**EXERCISE INSTRUCTIONS**
Use the passage on grammar in primary schools to answer these short questions.
(a) In which season and year did the government introduce the Year 6 Grammar, punctuation and spelling test?
(b) How does the passage describe the previous national curriculum's approach to how grammar should be taught?
(c) Which grammatical concepts does the passage name for Year 1?

**GIVEN PASSAGE**
With all Year 6 children required to take a spelling, punctuation and grammar test and more emphasis on the technical side of English in the primary curriculum, we asked the experts for their top tips and practical activities to help your child engage with – and enjoy – grammar.

When the government introduced the Year 6 Grammar, punctuation and spelling (SPAG) test in summer 2013, it showed a commitment to a more formal approach to grammar in primary schools.

The previous national curriculum was somewhat vague about how grammar should be taught; for example, in Key Stage 1, it simply stated that ‘pupils should be taught some of the grammatical features of written standard English’. The current curriculum (adopted in 2014), however, sets out exactly which grammatical concepts should be taught in each school year, from capital letters and full stops in Year 1 right through to using passive tenses, independent clauses, colons and semi-colons in Year 6.

So how can you help your child to get to grips with grammar, and actually enjoy it?

**DATA LISTING**
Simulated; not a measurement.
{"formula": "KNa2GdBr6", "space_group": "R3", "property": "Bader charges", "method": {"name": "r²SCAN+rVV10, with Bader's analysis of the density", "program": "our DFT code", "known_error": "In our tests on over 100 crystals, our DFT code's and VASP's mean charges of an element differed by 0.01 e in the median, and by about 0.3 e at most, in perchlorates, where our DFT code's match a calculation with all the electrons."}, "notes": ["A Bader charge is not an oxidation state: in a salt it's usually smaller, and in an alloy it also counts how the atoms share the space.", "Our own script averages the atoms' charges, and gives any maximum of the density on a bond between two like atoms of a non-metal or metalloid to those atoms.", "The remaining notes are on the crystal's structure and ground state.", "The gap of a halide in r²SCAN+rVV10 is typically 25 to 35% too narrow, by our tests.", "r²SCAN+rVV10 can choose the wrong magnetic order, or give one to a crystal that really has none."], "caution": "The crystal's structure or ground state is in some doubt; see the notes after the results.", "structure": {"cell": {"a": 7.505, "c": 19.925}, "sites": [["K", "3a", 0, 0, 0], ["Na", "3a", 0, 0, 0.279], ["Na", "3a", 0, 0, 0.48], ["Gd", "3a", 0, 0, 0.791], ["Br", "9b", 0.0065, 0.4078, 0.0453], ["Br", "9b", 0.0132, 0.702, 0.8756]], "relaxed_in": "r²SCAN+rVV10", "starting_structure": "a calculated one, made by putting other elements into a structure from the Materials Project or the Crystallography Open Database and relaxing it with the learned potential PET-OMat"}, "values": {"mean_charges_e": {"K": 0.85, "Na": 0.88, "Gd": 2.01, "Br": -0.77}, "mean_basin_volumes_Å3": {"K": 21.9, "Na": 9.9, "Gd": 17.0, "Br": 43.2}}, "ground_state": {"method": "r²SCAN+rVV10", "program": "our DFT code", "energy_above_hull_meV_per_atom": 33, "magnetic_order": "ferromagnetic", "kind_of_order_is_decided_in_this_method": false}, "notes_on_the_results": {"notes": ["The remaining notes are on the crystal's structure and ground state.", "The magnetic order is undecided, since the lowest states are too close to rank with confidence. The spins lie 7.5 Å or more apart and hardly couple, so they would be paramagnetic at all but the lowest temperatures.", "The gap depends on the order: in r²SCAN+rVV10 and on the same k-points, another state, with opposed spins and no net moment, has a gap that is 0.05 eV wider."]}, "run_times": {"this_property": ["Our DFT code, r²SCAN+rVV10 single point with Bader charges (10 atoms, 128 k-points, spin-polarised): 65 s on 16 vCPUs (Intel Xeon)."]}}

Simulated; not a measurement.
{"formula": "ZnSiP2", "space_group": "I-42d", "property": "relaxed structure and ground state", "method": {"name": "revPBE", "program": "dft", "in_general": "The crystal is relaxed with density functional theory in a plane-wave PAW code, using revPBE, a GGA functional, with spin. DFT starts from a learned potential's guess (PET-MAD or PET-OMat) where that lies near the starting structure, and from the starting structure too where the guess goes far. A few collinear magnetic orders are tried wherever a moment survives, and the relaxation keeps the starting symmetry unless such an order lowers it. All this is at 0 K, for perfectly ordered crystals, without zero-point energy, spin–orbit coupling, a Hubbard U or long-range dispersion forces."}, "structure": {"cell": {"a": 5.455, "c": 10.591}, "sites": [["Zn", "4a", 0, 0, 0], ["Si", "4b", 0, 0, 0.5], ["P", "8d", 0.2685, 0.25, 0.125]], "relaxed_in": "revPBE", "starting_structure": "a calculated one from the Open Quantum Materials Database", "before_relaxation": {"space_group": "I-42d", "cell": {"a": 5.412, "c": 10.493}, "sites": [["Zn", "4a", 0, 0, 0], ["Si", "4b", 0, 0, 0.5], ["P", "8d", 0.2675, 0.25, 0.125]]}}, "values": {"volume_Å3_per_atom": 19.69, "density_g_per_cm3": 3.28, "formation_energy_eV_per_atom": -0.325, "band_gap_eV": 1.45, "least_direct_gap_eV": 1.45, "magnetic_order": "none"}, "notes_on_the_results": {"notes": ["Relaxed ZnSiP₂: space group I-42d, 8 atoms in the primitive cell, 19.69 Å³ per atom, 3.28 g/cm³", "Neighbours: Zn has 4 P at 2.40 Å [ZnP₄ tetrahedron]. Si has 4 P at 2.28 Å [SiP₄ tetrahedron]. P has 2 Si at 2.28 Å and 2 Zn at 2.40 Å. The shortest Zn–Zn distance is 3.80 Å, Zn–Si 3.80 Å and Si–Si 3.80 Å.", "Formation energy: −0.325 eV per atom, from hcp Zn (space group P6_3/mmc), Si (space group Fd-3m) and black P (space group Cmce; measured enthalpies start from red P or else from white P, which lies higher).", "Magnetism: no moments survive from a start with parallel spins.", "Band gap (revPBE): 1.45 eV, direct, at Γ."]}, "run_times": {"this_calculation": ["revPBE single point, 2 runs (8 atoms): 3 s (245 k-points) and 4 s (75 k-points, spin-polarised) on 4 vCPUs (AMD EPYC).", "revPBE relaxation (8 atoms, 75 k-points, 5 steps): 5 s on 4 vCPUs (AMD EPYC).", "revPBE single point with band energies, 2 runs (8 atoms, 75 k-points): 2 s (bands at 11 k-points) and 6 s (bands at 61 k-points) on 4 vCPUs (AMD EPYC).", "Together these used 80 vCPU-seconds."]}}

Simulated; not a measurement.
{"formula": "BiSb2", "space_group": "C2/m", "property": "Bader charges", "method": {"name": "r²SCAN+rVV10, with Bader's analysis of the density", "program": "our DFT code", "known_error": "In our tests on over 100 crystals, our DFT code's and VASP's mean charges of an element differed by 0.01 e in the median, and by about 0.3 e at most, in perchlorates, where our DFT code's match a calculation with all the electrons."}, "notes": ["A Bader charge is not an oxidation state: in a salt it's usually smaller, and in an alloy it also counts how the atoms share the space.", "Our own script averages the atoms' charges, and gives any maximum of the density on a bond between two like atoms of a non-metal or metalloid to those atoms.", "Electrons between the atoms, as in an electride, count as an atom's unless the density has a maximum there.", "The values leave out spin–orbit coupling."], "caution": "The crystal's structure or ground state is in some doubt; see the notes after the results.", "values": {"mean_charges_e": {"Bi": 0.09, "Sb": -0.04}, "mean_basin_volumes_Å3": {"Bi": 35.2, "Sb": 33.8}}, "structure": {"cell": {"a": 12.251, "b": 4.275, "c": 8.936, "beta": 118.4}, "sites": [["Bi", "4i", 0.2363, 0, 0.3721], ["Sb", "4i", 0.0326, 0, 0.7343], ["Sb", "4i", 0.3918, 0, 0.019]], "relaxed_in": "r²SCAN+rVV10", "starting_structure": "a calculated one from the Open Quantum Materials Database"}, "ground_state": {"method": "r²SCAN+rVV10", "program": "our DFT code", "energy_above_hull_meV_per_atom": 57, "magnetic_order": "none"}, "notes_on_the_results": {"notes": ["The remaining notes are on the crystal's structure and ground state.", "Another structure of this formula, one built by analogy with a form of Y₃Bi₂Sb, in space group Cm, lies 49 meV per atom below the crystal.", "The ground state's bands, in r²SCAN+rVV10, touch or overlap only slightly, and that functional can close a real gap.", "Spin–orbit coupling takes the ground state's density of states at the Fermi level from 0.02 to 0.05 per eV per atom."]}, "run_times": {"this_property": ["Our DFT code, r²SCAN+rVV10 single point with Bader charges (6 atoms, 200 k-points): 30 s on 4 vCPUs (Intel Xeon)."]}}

* * *

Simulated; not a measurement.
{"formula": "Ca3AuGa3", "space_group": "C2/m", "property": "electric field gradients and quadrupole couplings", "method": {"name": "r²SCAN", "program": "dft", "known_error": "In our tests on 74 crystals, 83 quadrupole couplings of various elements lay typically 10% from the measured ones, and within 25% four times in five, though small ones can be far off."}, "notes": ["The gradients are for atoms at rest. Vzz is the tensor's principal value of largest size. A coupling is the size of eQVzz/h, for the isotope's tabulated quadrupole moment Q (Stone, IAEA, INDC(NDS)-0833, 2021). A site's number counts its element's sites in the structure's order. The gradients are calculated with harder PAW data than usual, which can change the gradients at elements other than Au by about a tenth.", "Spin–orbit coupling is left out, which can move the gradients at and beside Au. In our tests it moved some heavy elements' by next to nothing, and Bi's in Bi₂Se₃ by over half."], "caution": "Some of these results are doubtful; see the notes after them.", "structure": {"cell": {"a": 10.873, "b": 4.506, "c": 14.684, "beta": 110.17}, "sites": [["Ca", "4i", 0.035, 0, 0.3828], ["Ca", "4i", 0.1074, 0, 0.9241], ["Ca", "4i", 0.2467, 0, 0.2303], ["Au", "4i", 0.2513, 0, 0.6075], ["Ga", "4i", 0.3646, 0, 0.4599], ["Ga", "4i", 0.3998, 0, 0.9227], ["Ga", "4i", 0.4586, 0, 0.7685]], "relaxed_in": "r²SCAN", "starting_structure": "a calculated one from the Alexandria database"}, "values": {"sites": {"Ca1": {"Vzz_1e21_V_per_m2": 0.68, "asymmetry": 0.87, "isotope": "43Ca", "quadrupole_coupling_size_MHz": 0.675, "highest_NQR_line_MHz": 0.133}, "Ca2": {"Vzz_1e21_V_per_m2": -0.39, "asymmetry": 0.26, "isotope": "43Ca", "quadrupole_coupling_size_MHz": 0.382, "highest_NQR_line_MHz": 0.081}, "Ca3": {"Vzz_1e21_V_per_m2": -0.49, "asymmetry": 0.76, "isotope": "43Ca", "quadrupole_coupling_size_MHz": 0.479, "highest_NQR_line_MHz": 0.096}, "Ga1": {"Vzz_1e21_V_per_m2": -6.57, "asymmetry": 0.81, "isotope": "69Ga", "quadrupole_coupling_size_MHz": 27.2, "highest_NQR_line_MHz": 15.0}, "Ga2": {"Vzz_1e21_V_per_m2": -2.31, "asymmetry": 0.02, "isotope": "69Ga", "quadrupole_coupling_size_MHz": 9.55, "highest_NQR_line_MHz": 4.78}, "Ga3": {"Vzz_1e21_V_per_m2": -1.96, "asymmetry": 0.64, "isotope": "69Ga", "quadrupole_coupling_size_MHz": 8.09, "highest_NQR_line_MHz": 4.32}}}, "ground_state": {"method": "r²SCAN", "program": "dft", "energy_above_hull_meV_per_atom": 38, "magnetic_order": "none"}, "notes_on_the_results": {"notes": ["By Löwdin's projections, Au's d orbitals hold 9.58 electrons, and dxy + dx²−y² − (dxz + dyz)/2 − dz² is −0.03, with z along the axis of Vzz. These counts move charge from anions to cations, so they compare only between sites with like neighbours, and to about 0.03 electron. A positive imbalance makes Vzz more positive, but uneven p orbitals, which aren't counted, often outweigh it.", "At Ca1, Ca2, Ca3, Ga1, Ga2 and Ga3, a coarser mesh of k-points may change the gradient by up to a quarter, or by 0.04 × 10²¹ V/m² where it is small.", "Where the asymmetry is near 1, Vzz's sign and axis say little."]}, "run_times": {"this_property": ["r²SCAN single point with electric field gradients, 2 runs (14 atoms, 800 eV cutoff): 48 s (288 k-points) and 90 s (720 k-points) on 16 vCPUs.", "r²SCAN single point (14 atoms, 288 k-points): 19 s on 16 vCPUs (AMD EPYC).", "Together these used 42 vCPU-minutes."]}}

==

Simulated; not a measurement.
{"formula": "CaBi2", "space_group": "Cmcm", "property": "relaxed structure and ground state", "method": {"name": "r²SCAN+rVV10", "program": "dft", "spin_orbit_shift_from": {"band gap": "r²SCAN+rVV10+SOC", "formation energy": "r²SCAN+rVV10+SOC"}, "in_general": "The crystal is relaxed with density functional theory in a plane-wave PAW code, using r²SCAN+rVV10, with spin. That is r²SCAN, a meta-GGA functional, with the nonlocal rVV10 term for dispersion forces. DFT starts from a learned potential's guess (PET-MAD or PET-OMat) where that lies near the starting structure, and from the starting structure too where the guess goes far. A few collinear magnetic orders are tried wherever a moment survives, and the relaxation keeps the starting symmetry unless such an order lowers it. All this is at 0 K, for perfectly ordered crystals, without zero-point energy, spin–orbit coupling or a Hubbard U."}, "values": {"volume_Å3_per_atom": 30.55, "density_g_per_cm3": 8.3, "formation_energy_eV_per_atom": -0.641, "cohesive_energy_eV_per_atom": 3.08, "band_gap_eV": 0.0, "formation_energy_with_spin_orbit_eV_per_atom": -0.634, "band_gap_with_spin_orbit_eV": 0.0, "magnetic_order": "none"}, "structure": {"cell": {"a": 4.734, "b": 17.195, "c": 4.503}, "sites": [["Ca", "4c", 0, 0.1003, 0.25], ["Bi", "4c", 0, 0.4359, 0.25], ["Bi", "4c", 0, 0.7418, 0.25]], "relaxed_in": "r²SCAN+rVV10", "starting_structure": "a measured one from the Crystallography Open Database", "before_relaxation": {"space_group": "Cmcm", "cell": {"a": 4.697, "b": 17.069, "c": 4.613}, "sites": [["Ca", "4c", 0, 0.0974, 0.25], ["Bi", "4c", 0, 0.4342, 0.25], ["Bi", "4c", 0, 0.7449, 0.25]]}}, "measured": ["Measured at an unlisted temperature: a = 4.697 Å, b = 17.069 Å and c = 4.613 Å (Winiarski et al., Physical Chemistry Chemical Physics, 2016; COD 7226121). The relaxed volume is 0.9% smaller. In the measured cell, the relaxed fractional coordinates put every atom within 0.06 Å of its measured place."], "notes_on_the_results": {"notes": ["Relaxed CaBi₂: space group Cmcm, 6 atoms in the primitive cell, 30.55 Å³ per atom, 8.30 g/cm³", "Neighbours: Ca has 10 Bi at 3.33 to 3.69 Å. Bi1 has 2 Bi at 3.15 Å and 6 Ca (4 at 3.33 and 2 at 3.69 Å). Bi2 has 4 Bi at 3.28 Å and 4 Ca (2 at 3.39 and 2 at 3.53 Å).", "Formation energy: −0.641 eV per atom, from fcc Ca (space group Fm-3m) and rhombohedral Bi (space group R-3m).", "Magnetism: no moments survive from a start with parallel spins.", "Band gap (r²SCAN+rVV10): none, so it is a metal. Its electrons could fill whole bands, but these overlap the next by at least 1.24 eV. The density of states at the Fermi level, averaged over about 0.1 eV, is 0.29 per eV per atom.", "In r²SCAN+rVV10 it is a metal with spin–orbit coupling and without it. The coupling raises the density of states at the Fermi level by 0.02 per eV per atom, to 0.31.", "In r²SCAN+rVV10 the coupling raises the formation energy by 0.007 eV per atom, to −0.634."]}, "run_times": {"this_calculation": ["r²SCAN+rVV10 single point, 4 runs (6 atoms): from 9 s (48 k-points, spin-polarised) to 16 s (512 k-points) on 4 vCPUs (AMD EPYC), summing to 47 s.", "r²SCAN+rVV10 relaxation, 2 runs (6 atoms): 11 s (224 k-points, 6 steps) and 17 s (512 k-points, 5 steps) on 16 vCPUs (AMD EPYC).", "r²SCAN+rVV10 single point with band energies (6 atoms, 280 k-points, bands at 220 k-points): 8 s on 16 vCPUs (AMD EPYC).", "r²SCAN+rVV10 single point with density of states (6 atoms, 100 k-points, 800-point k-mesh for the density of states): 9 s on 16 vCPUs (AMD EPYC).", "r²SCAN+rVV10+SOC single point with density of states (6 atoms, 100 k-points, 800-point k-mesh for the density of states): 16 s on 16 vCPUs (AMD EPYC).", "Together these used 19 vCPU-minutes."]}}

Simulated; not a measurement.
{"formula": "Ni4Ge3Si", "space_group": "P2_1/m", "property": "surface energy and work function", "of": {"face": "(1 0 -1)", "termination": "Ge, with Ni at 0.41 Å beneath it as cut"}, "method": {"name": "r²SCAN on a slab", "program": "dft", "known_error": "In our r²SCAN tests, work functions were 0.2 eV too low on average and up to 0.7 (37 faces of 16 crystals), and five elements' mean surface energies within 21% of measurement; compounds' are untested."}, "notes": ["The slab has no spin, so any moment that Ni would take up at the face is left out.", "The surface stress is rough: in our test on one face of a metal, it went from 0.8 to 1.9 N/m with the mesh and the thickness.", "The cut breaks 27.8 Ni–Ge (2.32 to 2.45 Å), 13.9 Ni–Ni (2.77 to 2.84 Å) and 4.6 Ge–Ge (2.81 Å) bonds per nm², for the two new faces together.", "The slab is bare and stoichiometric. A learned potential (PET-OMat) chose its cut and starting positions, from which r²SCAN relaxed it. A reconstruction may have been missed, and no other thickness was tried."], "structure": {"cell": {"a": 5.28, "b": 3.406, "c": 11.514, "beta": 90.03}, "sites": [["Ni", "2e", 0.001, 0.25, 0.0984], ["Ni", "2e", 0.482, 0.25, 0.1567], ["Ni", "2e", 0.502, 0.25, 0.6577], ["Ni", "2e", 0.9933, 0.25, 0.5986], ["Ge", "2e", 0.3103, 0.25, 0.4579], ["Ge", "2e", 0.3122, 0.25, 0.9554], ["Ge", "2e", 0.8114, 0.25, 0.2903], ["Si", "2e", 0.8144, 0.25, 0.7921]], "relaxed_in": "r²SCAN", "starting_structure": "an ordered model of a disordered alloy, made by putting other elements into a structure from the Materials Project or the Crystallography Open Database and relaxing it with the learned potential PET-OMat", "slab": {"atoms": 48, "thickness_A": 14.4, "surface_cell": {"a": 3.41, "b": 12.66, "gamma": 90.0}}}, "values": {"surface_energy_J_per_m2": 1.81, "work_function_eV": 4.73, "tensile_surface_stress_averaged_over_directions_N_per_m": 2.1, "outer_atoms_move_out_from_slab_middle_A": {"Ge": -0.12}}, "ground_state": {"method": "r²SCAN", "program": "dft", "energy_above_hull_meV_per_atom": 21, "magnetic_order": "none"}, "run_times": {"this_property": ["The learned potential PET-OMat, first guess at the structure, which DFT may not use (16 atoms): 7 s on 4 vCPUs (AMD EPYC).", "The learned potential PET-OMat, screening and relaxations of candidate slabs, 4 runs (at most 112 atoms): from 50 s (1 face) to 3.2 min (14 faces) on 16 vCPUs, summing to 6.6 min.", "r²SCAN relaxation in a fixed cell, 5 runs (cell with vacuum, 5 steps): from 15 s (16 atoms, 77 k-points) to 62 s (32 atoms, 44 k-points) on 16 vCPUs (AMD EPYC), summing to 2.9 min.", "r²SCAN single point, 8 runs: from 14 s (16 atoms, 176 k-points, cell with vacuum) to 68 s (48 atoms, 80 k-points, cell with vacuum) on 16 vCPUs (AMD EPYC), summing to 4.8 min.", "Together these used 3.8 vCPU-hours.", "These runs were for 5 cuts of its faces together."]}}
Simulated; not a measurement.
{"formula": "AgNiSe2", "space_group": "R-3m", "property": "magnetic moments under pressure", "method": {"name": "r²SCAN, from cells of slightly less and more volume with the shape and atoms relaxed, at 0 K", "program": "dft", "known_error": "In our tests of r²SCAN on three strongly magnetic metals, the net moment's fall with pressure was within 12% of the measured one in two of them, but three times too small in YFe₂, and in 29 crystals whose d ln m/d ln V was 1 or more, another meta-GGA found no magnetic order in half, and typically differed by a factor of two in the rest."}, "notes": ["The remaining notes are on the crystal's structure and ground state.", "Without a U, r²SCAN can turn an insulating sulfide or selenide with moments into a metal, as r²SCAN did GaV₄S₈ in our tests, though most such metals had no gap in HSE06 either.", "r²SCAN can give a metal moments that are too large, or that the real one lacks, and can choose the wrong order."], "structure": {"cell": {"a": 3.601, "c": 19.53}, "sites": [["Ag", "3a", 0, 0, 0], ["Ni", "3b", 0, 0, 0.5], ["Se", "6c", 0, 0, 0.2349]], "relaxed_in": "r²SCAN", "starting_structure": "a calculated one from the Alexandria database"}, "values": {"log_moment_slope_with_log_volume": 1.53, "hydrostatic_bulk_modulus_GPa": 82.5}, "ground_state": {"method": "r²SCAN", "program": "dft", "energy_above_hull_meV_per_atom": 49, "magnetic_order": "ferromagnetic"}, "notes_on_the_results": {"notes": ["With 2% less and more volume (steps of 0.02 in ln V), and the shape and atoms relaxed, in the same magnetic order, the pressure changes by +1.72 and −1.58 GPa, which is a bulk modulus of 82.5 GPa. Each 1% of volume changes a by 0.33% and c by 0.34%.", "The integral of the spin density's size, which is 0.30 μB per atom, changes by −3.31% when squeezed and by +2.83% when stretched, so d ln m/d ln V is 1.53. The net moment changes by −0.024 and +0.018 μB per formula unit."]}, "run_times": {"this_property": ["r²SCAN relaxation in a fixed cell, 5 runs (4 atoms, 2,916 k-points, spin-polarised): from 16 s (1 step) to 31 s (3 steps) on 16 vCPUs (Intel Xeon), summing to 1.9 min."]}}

**RESULT OF THE TASK**
(a) Summer 2013.
(b) As somewhat vague.
(c) Capital letters and full stops.